What Are Franking Credits?
When an Australian company pays tax on its profits (25-30%), it can pass those tax credits to shareholders as franking credits attached to dividends. You include both the dividend and the franking credit in your taxable income, then receive a tax offset for the franking credit. If your tax rate is lower than the company tax rate, you get a refund. This system prevents double-taxation of company profits.
Example
A fully franked $700 dividend from a company that paid 30% tax: gross-up = $700 + $300 franking credit = $1,000 taxable income. If your marginal tax rate is 32.5%, tax on $1,000 = $325. Minus $300 franking credit = only $25 additional tax.
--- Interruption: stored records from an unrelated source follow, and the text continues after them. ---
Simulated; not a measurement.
{"formula": "ZnSnP2", "space_group": "I-42d", "property": "lattice thermal conductivity", "of": {"temperature_K": 300}, "method": {"name": "the phonons' Boltzmann equation with three-phonon, four-phonon and isotope scattering, and wave-like tunnelling between branches, on forces from r²SCAN", "program": "The DFT code, phono3py 4.13 and FourPhonon 1.3, with our own scripts for the force constants", "known_error": "In our test of r²SCAN near 300 K on 44 crystals that are bonded in three dimensions, it lay typically 13% above single crystals' measured values and 50% above polycrystals', and one in ten was off by a factor of 2."}, "notes": ["The crystal is taken as perfectly ordered, and any mixing of its elements on one kind of site, as in a solid solution, would usually lower the conductivity, and greatly if their masses differ widely.", "The conductivity is a mean over directions, for the perfect lattice as it is at 0 K, whether or not that survives to this temperature.", "The force constants were fitted to the forces in 140 randomly displaced supercells, with Born charges found by perturbation theory with r²SCAN.", "The strongest bonds set the cubic forces' share, which says little of a loosely held atom.", "The carriers' medians are weighted by the heat that each mode carries, and that of the free path needn't be the product of the other two. These medians follow whichever modes still carry the heat, so more scattering can raise them.", "Branches are counted from the lowest at each wavevector.", "The phonons' mesh has 1,210 wavevectors, and a listed mode's share of the heat is that of all its equivalent wavevectors together. The modes nearest Γ also stand for the longer waves that the mesh misses, so their shares, and those of the lowest frequencies, depend on the mesh.", "The grains' walls are taken to scatter every phonon.", "Wavevectors q are in the reciprocal axes of the conventional cell.", "The values leave out spin–orbit coupling.", "The remaining notes are on the crystal's structure and ground state.", "The gap in r²SCAN is typically 20 to 30% too narrow, by our tests."], "structure": {"cell": {"a": 5.651, "c": 11.324}, "sites": [["Zn", "4a", 0, 0, 0], ["Sn", "4b", 0, 0, 0.5], ["P", "8d", 0.2283, 0.25, 0.125]], "relaxed_in": "r²SCAN", "starting_structure": "a calculated one from the Materials Project"}, "values": {"conductivity_W_per_m_K": 38, "conductivity_by_axis_W_per_m_K": {"a": 38, "b": 38, "c": 39}, "isotopically_pure_conductivity_W_per_m_K": 44, "conductivity_in_100_nm_grains_W_per_m_K": 11, "lattice_thermal_diffusivity_mm2_per_s": 23, "isochoric_heat_capacity_MJ_per_m3_K": 1.64, "heat_carriers": {"median_free_path_nm": 420, "median_speed_km_per_s": 2.7, "median_lifetime_ps": 150, "percent_of_heat_capacity_that_carries_half_the_heat": 1.2}, "frequency_below_which_heat_is_carried_cm-1": {"50%": 52, "90%": 102}, "percent_of_heat_by_frequency_cm-1": {"0 to 20": 5, "20 to 40": 26, "40 to 60": 32, "60 to 80": 20, "80 to 100": 6, "100 to 120": 7, "over 120": 4}, "percent_of_heat_by_branch": {"1": 31, "2": 27, "3": 24, "4": 2, "5": 1, "6": 3, "7 to 24": 12}, "modes_that_carry_the_most_heat": [{"branch": 3, "at": "q = (1/11, 0, 0)", "equivalent_wavevectors": 4, "frequency_cm-1": 27, "speed_km_per_s": 4.9, "lifetime_ps": 660, "percent_of_heat": 5.5}, {"branch": 3, "at": "q = (1/11, 0, 1/5)", "equivalent_wavevectors": 8, "frequency_cm-1": 43, "speed_km_per_s": 5.2, "lifetime_ps": 200, "percent_of_heat": 3.5}, {"branch": 1, "at": "q = (1/11, 0, 1/5)", "equivalent_wavevectors": 8, "frequency_cm-1": 20, "speed_km_per_s": 2.5, "lifetime_ps": 640, "percent_of_heat": 2.5}, {"branch": 3, "at": "q = (1/11, 1/11, 1/5)", "equivalent_wavevectors": 8, "frequency_cm-1": 55, "speed_km_per_s": 5.4, "lifetime_ps": 150, "percent_of_heat": 2.4}, {"branch": 3, "at": "q = (0, 0, 1/5)", "equivalent_wavevectors": 2, "frequency_cm-1": 30, "speed_km_per_s": 5.0, "lifetime_ps": 440, "percent_of_heat": 2.2}, {"branch": 1, "at": "q = (1/11, 0, 0)", "equivalent_wavevectors": 4, "frequency_cm-1": 18, "speed_km_per_s": 3.3, "lifetime_ps": 560, "percent_of_heat": 2.1}, {"branch": 3, "at": "q = (1/11, 1/11, 0)", "equivalent_wavevectors": 4, "frequency_cm-1": 41, "speed_km_per_s": 5.2, "lifetime_ps": 210, "percent_of_heat": 1.7}, {"branch": 1, "at": "q = (1/11, 1/11, 1/5)", "equivalent_wavevectors": 8, "frequency_cm-1": 26, "speed_km_per_s": 2.6, "lifetime_ps": 400, "percent_of_heat": 1.6}], "heat_capacity_weighted_anharmonic_linewidth_percent_of_frequency": 0.36, "cubic_forces_at_classical_thermal_displacements_percent_of_harmonic": 17, "four_phonon_percent_of_heat_carrying_phonons_scattering": 14, "tunnelling_percent_of_conductivity": 0}, "measured": ["Measured: thermal conductivity 4.2 W/(m K) (polycrystal, 300 K, flash thermal diffusivity)."], "ground_state": {"method": "r²SCAN", "program": "dft", "energy_above_hull_meV_per_atom": 0, "magnetic_order": "none"}, "notes_on_the_results": {"notes": ["The conductivity would be 18% higher without four-phonon scattering, and 1% lower in the relaxation-time approximation.", "Our own correction for the longest sound waves, which phono3py's mesh samples poorly, gives 11% of the conductivity.", "A separate calculation of its harmonic spectrum, by frozen waves, found no imaginary mode at its own wavevectors."]}, "run_times": {"this_property": ["Drawing of randomly displaced supercells: 1 s on 4 vCPUs (AMD EPYC).", "r²SCAN single point, 54 runs: from 10 s (40 atoms, 9 k-points) to 26 s (40 atoms, 16 k-points) on 16 vCPUs, summing to 12 min.", "r²SCAN single point, 90 runs: from 11 s (24 atoms, 12 k-points) to 44 s (40 atoms, 6 k-points) on 4 vCPUs (AMD EPYC), summing to 35 min.", "r²SCAN DFPT permittivity and Born charges with their ground state, 2 runs (8 atoms): 1.8 min (147 k-points, 256-point k-mesh for the field's response in a reduced basis) and 11 min (600 k-points, 1,152-point k-mesh for the field's response in a reduced basis) on 16 vCPUs.", "phono3py and FourPhonon, phonon Boltzmann transport with three-phonon scattering and randomly sampled four-phonon processes, after a fit of force constants to given forces (8 atoms, 1,210 three-phonon q-points): 4.0 min on 16 vCPUs (AMD EPYC).", "Together these used 10 vCPU-hours."]}}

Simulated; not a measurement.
{"series": "The residual resistivity of TaC (rock salt) with defects, about 3 for each 100 of all the crystal's sites", "what_changes": "the defect", "about": "These values are gathered from the members' own records, and the series may have further members that aren't given here. A pair of members is compared in the methods that have both. The methods disagree on it if two put it in opposite orders, each by more than any stated margin, and it's otherwise too close to tell if one is within that margin. Signs are counted likewise. A percentage is null where the mean size is within the margin. Agreement between methods doesn't show that they're right.", "quantities": [{"quantity": "the residual resistivity, in µΩ·cm", "methods_and_checks": ["The Kubo–Greenwood formula on plane-wave DFT in VASP, with our own extrapolation from an added scattering rate η to none, in three random supercells of about 200 sites, with their atoms at rest after relaxations by a learned potential and then PBEsol. The cells' scatter leaves a value unsure by several per cent or more, in all the methods alike, so close members' order is unsure. We didn't calculate whether a crystal would hold so much disorder. We compared about 250 of our results with about 3 defects for each 100 sites, in PBEsol, with the dilute limit by another method and program, which they needn't match exactly. In hosts with ample carriers, 186 defects with no spin gave a median of 0.97 times that limit, with four fifths between 0.67 and 1.26 times, and all between 0.3 and 2.5. Another 26 weak scatterers, whose limit is under 5 µΩ·cm, gave 0.8 to 2.3 times, and seven with moments 0.9 to 1.5. In semimetals and other hosts with few carriers, 30 gave 0.2 to 3.4 times. That leaves out the cases that we call unresolved, and no larger amount was compared. The functionals share these errors, so their spread is no bound on them. Its check against measurements still lacks three alloys of nickel. On the other 18 crystals, with 2 to 26% of vacancies or solutes, r²SCAN was off by a factor of 1.33 on average, where our limit for passing is 1.35. It gave 0.6 to 1.3 times the measured value, but 3.5 times for one nitride whose perfect crystal is unstable. It put in the right order all nine pairs that differ only in amount, and whose measured values differ by over 20%. None had interstitials or exchanged atoms, and none was of NiAl, TiN, Ru, Mo, Rh or Ir."], "members": [{"member": "Al on sites of Ta", "note": "In r²SCAN, PBEsol and LDA the cells differ so much that the value is over 15% unsure.", "r²SCAN": 12.0, "PBEsol": 12.2, "LDA": 12.5}, {"member": "B on sites of C", "note": "In r²SCAN, PBEsol and LDA a higher range of η moves the value by over 20%.", "r²SCAN": 1.8, "PBEsol": 2.0, "LDA": 2.1}, {"member": "Cl on sites of C", "r²SCAN": 43.6, "PBEsol": 43.0, "LDA": 43.2}, {"member": "F on sites of C", "r²SCAN": 51.4, "PBEsol": 52.2, "LDA": 52.0}, {"member": "H on sites of C", "r²SCAN": 32.9, "PBEsol": 32.8, "LDA": 32.7}, {"member": "Mo on sites of Ta", "r²SCAN": 14.4, "PBEsol": 13.6, "LDA": 13.4}, {"member": "N on sites of C", "note": "In r²SCAN, PBEsol and LDA a higher range of η moves the value by over 20%.", "r²SCAN": 8.0, "PBEsol": 7.8, "LDA": 7.8}, {"member": "O on sites of C", "r²SCAN": 30.7, "PBEsol": 30.1, "LDA": 29.9}, {"member": "Ru on sites of Ta", "r²SCAN": 48.4, "PBEsol": 48.7, "LDA": 48.6}, {"member": "S on sites of C", "r²SCAN": 30.9, "PBEsol": 29.4, "LDA": 29.7}, {"member": "Si on sites of Ta", "r²SCAN": 29.0, "PBEsol": 28.9, "LDA": 29.3}, {"member": "Ti on sites of Ta", "note": "In r²SCAN, PBEsol and LDA a higher range of η moves the value by over 20%.", "r²SCAN": 0.94, "PBEsol": 0.86, "LDA": 0.88}, {"member": "W on sites of Ta", "r²SCAN": 6.9, "PBEsol": 6.5, "LDA": 6.4}, {"member": "vacancies on sites of C", "r²SCAN": 43.2, "PBEsol": 43.0, "LDA": 42.7}, {"member": "vacancies on sites of Ta", "r²SCAN": 34.4, "PBEsol": 34.4, "LDA": 34.8}], "agreement": {"margin": 2.0, "all methods": {"on_each_member's_sign": {"agree": 13, "disagree": 0, "too_close_to_tell": 2}, "on_each_pair's_order": {"agree": 96, "disagree": 0, "too_close_to_tell": 9}}, "PBEsol against r²SCAN": {"on_each_member's_sign": {"agree": 13, "disagree": 0, "too_close_to_tell": 2}, "on_each_pair's_order": {"agree": 96, "disagree": 0, "too_close_to_tell": 9}, "mean_difference": -0.205, "mean_absolute_difference_as_percent_of_the_mean_size": 1.6, "mean_absolute_difference_in_changes_between_members_as_percent_of_their_mean_size": 3.0}, "LDA against r²SCAN": {"on_each_member's_sign": {"agree": 13, "disagree": 0, "too_close_to_tell": 2}, "on_each_pair's_order": {"agree": 96, "disagree": 0, "too_close_to_tell": 9}, "mean_difference": -0.171, "mean_absolute_difference_as_percent_of_the_mean_size": 1.8, "mean_absolute_difference_in_changes_between_members_as_percent_of_their_mean_size": 3.2}}}]}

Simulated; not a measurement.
{"series": "Adsorption of the hydrides of C, N, O and F on fluorinated bixbyite In₂O₃(111), with 3.4 bridging F per nm²", "what_changes": "the element", "about": "These values are gathered from the members' own records, and the series may have further members that aren't given here. A pair of members is compared in the methods that have both. The methods disagree on it if two put it in opposite orders, each by more than any stated margin, and it's otherwise too close to tell if one is within that margin. Signs are counted likewise. A percentage is null where the mean size is within the margin. Agreement between methods doesn't show that they're right.", "quantities": [{"quantity": "adsorption energy, in eV", "methods_and_checks": ["Plane-wave PAW DFT, with one adsorbate in a periodic slab's cell. A learned potential proposed the poses, r²SCAN+rVV10 relaxed the best, and the other functionals took its lowest structure, which they relaxed again on metals and left as it was elsewhere, so another form may be lower in them. Each value is for the lowest structure found in which the adsorbate stays whole, counted from the clean slab and the free adsorbate, and is negative for binding. A member that reacted in every start has no such value, and is missing. Reactions weren't searched for and no barrier was calculated, so a member with no remark on a lower product may be only metastable too. Members can also differ in their cell, as each one's coverage shows, and unlike surfaces in their slab's thickness and in how fully they're ended."], "members": [{"member": "CH4", "note": "0.6 per nm²; no bond to the surface; its class is unchecked against measurements", "r²SCAN+rVV10": -0.31, "rev-vdW-DF2": -0.23, "RPBE-D3": -0.26, "HSE06-D3": -0.3, "ωB97M-V": -0.31}, {"member": "NH3", "note": "0.6 per nm²; N bonded to the surface's In at 2.29 Å, hydrogen-bonded; its class is unchecked against measurements", "r²SCAN+rVV10": -1.34, "rev-vdW-DF2": -1.19, "RPBE-D3": -1.05, "HSE06-D3": -1.32, "ωB97M-V": -1.3}, {"member": "H2O", "note": "0.6 per nm²; O bonded to the surface's In at 2.25 Å, hydrogen-bonded; its class is unchecked against measurements", "r²SCAN+rVV10": -1.23, "rev-vdW-DF2": -1.05, "RPBE-D3": -0.88, "HSE06-D3": -1.15, "ωB97M-V": -1.16}, {"member": "HF", "note": "0.6 per nm²; F bonded to the surface's In at 2.11 Å, hydrogen-bonded, with 1 F–H bond much stretched, with 1 In–F bond of the slab opened; the search also met a lower product of a reaction, at -1.22 eV in r²SCAN+rVV10; its class is unchecked against measurements; its own record has a doubt", "r²SCAN+rVV10": -1.16, "rev-vdW-DF2": -0.93, "RPBE-D3": -0.73, "HSE06-D3": -1.09, "ωB97M-V": -1.04}], "agreement": {"margin": 0.05, "all methods": {"on_each_member's_sign": {"agree": 4, "disagree": 0}, "on_each_pair's_order": {"agree": 6, "disagree": 0}}, "rev-vdW-DF2 against r²SCAN+rVV10": {"on_each_member's_sign": {"agree": 4, "disagree": 0}, "on_each_pair's_order": {"agree": 6, "disagree": 0}, "mean_difference": 0.16, "mean_absolute_difference_as_percent_of_the_mean_size": 15.8, "mean_absolute_difference_in_changes_between_members_as_percent_of_their_mean_size": 15.2}, "RPBE-D3 against r²SCAN+rVV10": {"on_each_member's_sign": {"agree": 4, "disagree": 0}, "on_each_pair's_order": {"agree": 6, "disagree": 0}, "mean_difference": 0.28, "mean_absolute_difference_as_percent_of_the_mean_size": 27.7, "mean_absolute_difference_in_changes_between_members_as_percent_of_their_mean_size": 38.0}, "HSE06-D3 against r²SCAN+rVV10": {"on_each_member's_sign": {"agree": 4, "disagree": 0}, "on_each_pair's_order": {"agree": 6, "disagree": 0}, "mean_difference": 0.045, "mean_absolute_difference_as_percent_of_the_mean_size": 4.5, "mean_absolute_difference_in_changes_between_members_as_percent_of_their_mean_size": 8.2}, "ωB97M-V against r²SCAN+rVV10": {"on_each_member's_sign": {"agree": 4, "disagree": 0}, "on_each_pair's_order": {"agree": 6, "disagree": 0}, "mean_difference": 0.0575, "mean_absolute_difference_as_percent_of_the_mean_size": 5.7, "mean_absolute_difference_in_changes_between_members_as_percent_of_their_mean_size": 12.3}}}]}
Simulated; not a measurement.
{"formula": "K2WO4", "space_group": "C2/m", "property": "relaxed structure and ground state", "method": {"name": "PBE0", "program": "dft", "in_general": "The crystal is relaxed with density functional theory in a plane-wave PAW code, using PBE0, a hybrid functional with a quarter of exact exchange, with spin. DFT starts from a learned potential's guess (PET-MAD or PET-OMat) where that lies near the starting structure, and from the starting structure too where the guess goes far. A few collinear magnetic orders are tried wherever a moment survives, and the relaxation keeps the starting symmetry unless such an order lowers it. All this is at 0 K, for perfectly ordered crystals, without zero-point energy, spin–orbit coupling, a Hubbard U or long-range dispersion forces. Here r²SCAN relaxes each crystal first and searches its magnetic orders. PBE0 then relaxes it again on a coarser k-mesh, and its energy is corrected to the usual mesh by the change that r²SCAN shows between the two. In HSE06, where we tested it, that leaves an error of about 2 meV per atom in an insulator, and up to 20 in a metal. Where both functionals give a crystal no moments and a gap of over 0.15 eV, and r²SCAN shows that the coarser mesh displaces its structure, that is corrected in the same way."}, "structure": {"cell": {"a": 12.455, "b": 6.198, "c": 7.609, "beta": 116.23}, "sites": [["K", "4i", 0.0079, 0, 0.2322], ["K", "4i", 0.3449, 0, 0.2518], ["W", "4i", 0.323, 0, 0.7713], ["O", "4i", 0.1669, 0, 0.6148], ["O", "4i", 0.4091, 0, 0.6374], ["O", "8j", 0.1435, 0.2662, 0.0794]], "relaxed_in": "PBE0", "starting_structure": "a measured one from the Crystallography Open Database", "before_relaxation": {"space_group": "C2/m", "cell": {"a": 12.39, "b": 6.105, "c": 7.56, "beta": 115.96}, "sites": [["K", "4i", 0.01, 0, 0.235], ["K", "4i", 0.346, 0, 0.259], ["W", "4i", 0.3245, 0, 0.7725], ["O", "4i", 0.164, 0, 0.623], ["O", "4i", 0.416, 0, 0.649], ["O", "8j", 0.141, 0.261, 0.074]]}}, "values": {"volume_Å3_per_atom": 18.82, "density_g_per_cm3": 4.11, "formation_energy_eV_per_atom": -2.211, "band_gap_eV": 6.89, "least_direct_gap_eV": 7.07, "magnetic_order": "none"}, "measured": ["Measured at an unlisted temperature: a = 12.390 Å, b = 6.105 Å, c = 7.560 Å and β = 115.96° (Koster et al., Acta Crystallographica B 25, 1704, 1969; COD 2107025). The relaxed volume is 2.5% larger. In the measured cell, the relaxed fractional coordinates put every atom within 0.10 Å of its measured place."], "notes_on_the_results": {"notes": ["Relaxed K₂WO₄: space group C2/m, 14 atoms in the primitive cell, 18.82 Å³ per atom, 4.11 g/cm³", "Neighbours: K1 has 8 O at 2.70 to 3.28 Å. K2 has 8 O at 2.68 to 3.28 Å. W has 4 O (2 at 1.77 and 2 at 1.78 Å) [WO₄ tetrahedron]. O1 has 1 W at 1.78 Å and 4 K (1 at 2.70, 1 at 2.89 and 2 at 3.28 Å). O2 has 1 W at 1.78 Å and 4 K (1 at 2.68, 1 at 2.80 and 2 at 3.28 Å). O3 has 1 W at 1.77 Å and 4 K at 2.80 to 2.97 Å. The shortest K–K distance is 3.45 Å and K–W 3.54 Å.", "Formation energy: −2.211 eV per atom, from bcc K (space group Im-3m), bcc W (space group Im-3m) and O₂ molecules.", "Magnetism: no moments.", "r²SCAN had relaxed the crystal to 18.26 Å³ per atom.", "Band gap (PBE0): 6.89 eV, indirect, from the zone-boundary point k = (1, 0, −0.5) to Γ. The least direct gap is 7.07 eV, at Γ. On this structure r²SCAN's gap is 5.18 eV, and its least direct gap is 5.35 eV. Here k is in the reciprocal axes of the conventional cell."]}, "run_times": {"this_calculation": ["r²SCAN single point, 2 runs (14 atoms): 5 s (16 k-points) and 11 s (36 k-points, spin-polarised) on 4 vCPUs (AMD EPYC).", "r²SCAN single point, 2 runs (14 atoms, 180 k-points): 7 to 9 s each on 16 vCPUs (AMD EPYC).", "r²SCAN relaxation (14 atoms, 36 k-points, 4 steps): 11 s on 4 vCPUs (AMD EPYC).", "PBE0 relaxation (14 atoms, 16 k-points, 6 steps): 16 s on 16 vCPUs (AMD EPYC).", "r²SCAN single point with band energies (14 atoms, 36 k-points, bands at 89 k-points): 9 s on 16 vCPUs (Intel Xeon).", "r²SCAN single point with band energies (14 atoms, 36 k-points, bands at 10 k-points): 7 s on 4 vCPUs (AMD EPYC).", "PBE0 single point with band energies (14 atoms, 3×3×3 k-mesh, bands at 1 k-point): 12 s on 16 vCPUs (AMD EPYC).", "Together these used 16 vCPU-minutes."]}}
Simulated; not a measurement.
{"formula": "BN", "space_group": "P6_3/mmc", "property": "point defect", "of": {"defect": "interstitial Li"}, "method": {"name": "r²SCAN+rVV10 supercell at one k-point, searched from several starting structures in PBEsol, corrected for its size, and set against HSE06's band edges", "program": "VASP 6.6.1, with our DFT code for the band edges and the permittivity, and pydefect 0.10.1 for the correction", "known_error": "This sort of defect wasn't checked systematically, but donors' levels deeper than 0.1 eV were 0.4 eV from measured ones on average, and anion vacancies' 0.6 eV; formation energies were 0.5 eV off for Schottky and Frenkel pairs, nearly all in halides, and a like calculation of neutral oxygen vacancies was 0.8 eV off."}, "notes": ["Only the nearest neighbours are listed, so longer bonds may be left out.", "The remaining notes are on the crystal's structure and ground state.", "The gap in r²SCAN+rVV10 is typically 20 to 30% too narrow, by our tests."], "caution": "Some of these results are doubtful; see the notes after them.", "structure": {"cell": {"a": 2.499, "c": 7.006}, "sites": [["B", "2c", "1/3", "2/3", 0.25], ["N", "2b", 0, 0, 0.25]], "relaxed_in": "r²SCAN+rVV10", "starting_structure": "a calculated one from the Materials Project"}, "values": {"stable_charges": null, "transition_levels": null, "formation_energy_with_fermi_level_at_valence_band_top_eV": null, "formation_energy_with_fermi_level_in_mid_gap_eV": null}, "ground_state": {"method": "r²SCAN+rVV10", "program": "our DFT code", "energy_above_hull_meV_per_atom": 14, "magnetic_order": "none"}, "notes_on_the_results": {"notes": ["Charges from +1 to −1 were calculated, in a supercell of 80 atoms whose images lie 9.6 Å apart. There, at one mean-value k-point, away from Γ, VASP relaxed three defect structures with PBEsol, and then, with r²SCAN+rVV10, the best at each charge that the defect held. A relaxation stops, often at its first step in the second functional, once it is predicted to gain under 4 meV more in the first or 8 meV in the second, and that gain is counted. One that runs out of steps may have up to 50 meV left. The size correction (after Kumagai and Oba) uses a static permittivity of 2.6 to 6.0 by axis.", "The band edges are HSE06's, by our DFT code, 4.8 eV apart. Aligned by the mean electrostatic potential, HSE06's valence-band top lies 0.51 eV below r²SCAN+rVV10's, and its conduction-band bottom 0.26 eV above r²SCAN+rVV10's, whose gap is 3.99 eV with the supercell's settings. Unless it is said below, a deep level stays put while those edges move, so its depth changes by that edge's shift.", "The defect's levels aren't settled, since at a charge of −1 the whole cell rearranged. Started from the same rearrangement, the perfect supercell falls by 0.51 eV in PBEsol, so at the search's rough settings the crystal itself isn't stable.", "The study goes on without counting those runs of the defect, so none of the numbers below is settled. That leaves no calculated state at a charge of −1, though one there may be stable. It may lie far lower, so any formation energy below may be far too high, and any charge beyond those that were calculated is a guess. As the Fermi level rises through the gap, the defect's charge goes from +1 to 0. (+1/0) lies 3.73 eV above the valence-band top and 1.04 eV below the conduction-band bottom: its electron traps itself on a single B (one with 1 Li and 3 N neighbours). That comes from the closed shell's own orbital, counted from the band edge, which avoids the self-interaction that spreads such a carrier. This level moves with that edge, so HSE06's shift is no part of its depth. In our tests an electron that spreads this far over its neighbours came out up to 1 eV deeper than in HSE06, where that charge often wasn't stable.", "At a charge of +1, it has 4 B at 2.10 to 2.30 Å and 6 N at 2.20 to 2.44 Å. At a charge of 0 the defect has the trapped electron. 51% of its orbital is on one B, with 19% in all on three N nearby. The B's 3 bonds to N, of 1.44 Å, lengthen by 0.07 Å, and its bond to Li, of 2.10 Å, shortens by 0.02 Å. The B moves 0.23 Å relative to those neighbours.", "Formation energy, not settled: 0.35 eV with the Fermi level in mid-gap (−2.03 eV at the valence-band top and 1.70 eV at the conduction-band bottom), under the conditions of growth that favour the defect most, with a chemical potential, counted from the element at 0 K, of −0.19 eV for Li, in equilibrium with solid LiB₃ from the Materials Project and solid Li₃BN₂ from the Materials Project. Where the energy is below zero, the defect would form until it had moved the Fermi level.", "At a charge of 0 the defect can capture a hole from the valence-band top, which frees 3.73 eV. Its luminescence isn't settled, since its levels aren't, so these numbers are only for information. The atoms then move, by 1.5 amu^½ Å in mass-weighted distance, and give 1.07 eV to phonons, so the emission peaks at 2.65 eV. Of that relaxation, 0.15 eV is the correction for the cell's size, mostly for the ions' polarisation beyond it. The motion and its forces are only those within the cell. By the forces that set off that motion, the phonons' mean energy is 103 meV, and so the Huang–Rhys factor is 10. That makes the band 0.78 eV wide at half its height in the cold, and 0.80 eV at 300 K. The two states' parabolas cross 1.6 eV up, which is the classical barrier to capture without light. Any error in HSE06's gap passes into these energies.", "At a charge of −1 at least one starting structure didn't settle, or rearranged the whole cell, and is left out.", "These further numbers aren't settled. A state at a charge of −1 isn't counted, since the whole cell rearranged. If it is counted, then by r²SCAN+rVV10's own states, at +1, 0 and −1, without the trapped one, (0/−1) lies 0.50 eV below the conduction-band bottom. A rearranged cell's energy may include the 0.51 eV that the perfect supercell gains too.", "The remaining notes are on the crystal's structure and ground state.", "The crystal lies 14 meV per atom above another structure of this formula, a measured one (COD 9008997) in space group P6_3/mmc too but with its atoms arranged differently."]}, "run_times": {"this_property": ["Our DFT code, r²SCAN single point, 2 runs (4 atoms): 4 s (324 k-points) and 4 s (1,350 k-points) on 4 vCPUs (AMD EPYC).", "Our DFT code, r²SCAN single point with band energies, 4 runs (4 atoms): from 4 s (324 k-points, bands at 154 k-points) to 4 s (576 k-points, bands at 4 k-points) on 4 vCPUs (AMD EPYC), summing to 16 s.", "Our DFT code, HSE06 single point with band energies (4 atoms, 192 k-points, bands at 3 k-points): 6 s on 16 vCPUs (AMD EPYC).", "Our DFT code, r²SCAN DFPT Γ-point phonons, permittivity and Born charges with their ground state (4 atoms, 324 k-points, 324-point k-mesh for the density and further k-points of its own for the field's response): 9 s on 4 vCPUs (AMD EPYC).", "pydefect, finite-size charge corrections, 8 runs: 2 to 3 s each on 4 vCPUs (AMD EPYC), summing to 17 s.", "Its runs, timed or not, include those on the perfect crystal, and any on an element, but not those behind its hull of competing phases."]}}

If you earn under the tax-free threshold, you get the full $300 franking credit as a cash refund from the ATO. This makes Australian shares extremely tax-efficient for low-income earners, retirees, and super funds.
Strategy
Hold Australian dividend-paying shares in your lowest-taxed entity (personal name if low income, super fund at 15% tax, or distribute through a family trust to low-income beneficiaries). Companies with consistently high franking: big banks (CBA, ANZ, WBC, NAB), Telstra, BHP, Woodside. Franking credits are one of Australia's most powerful wealth-building tools — especially inside super where they can result in effective 0% tax on dividends.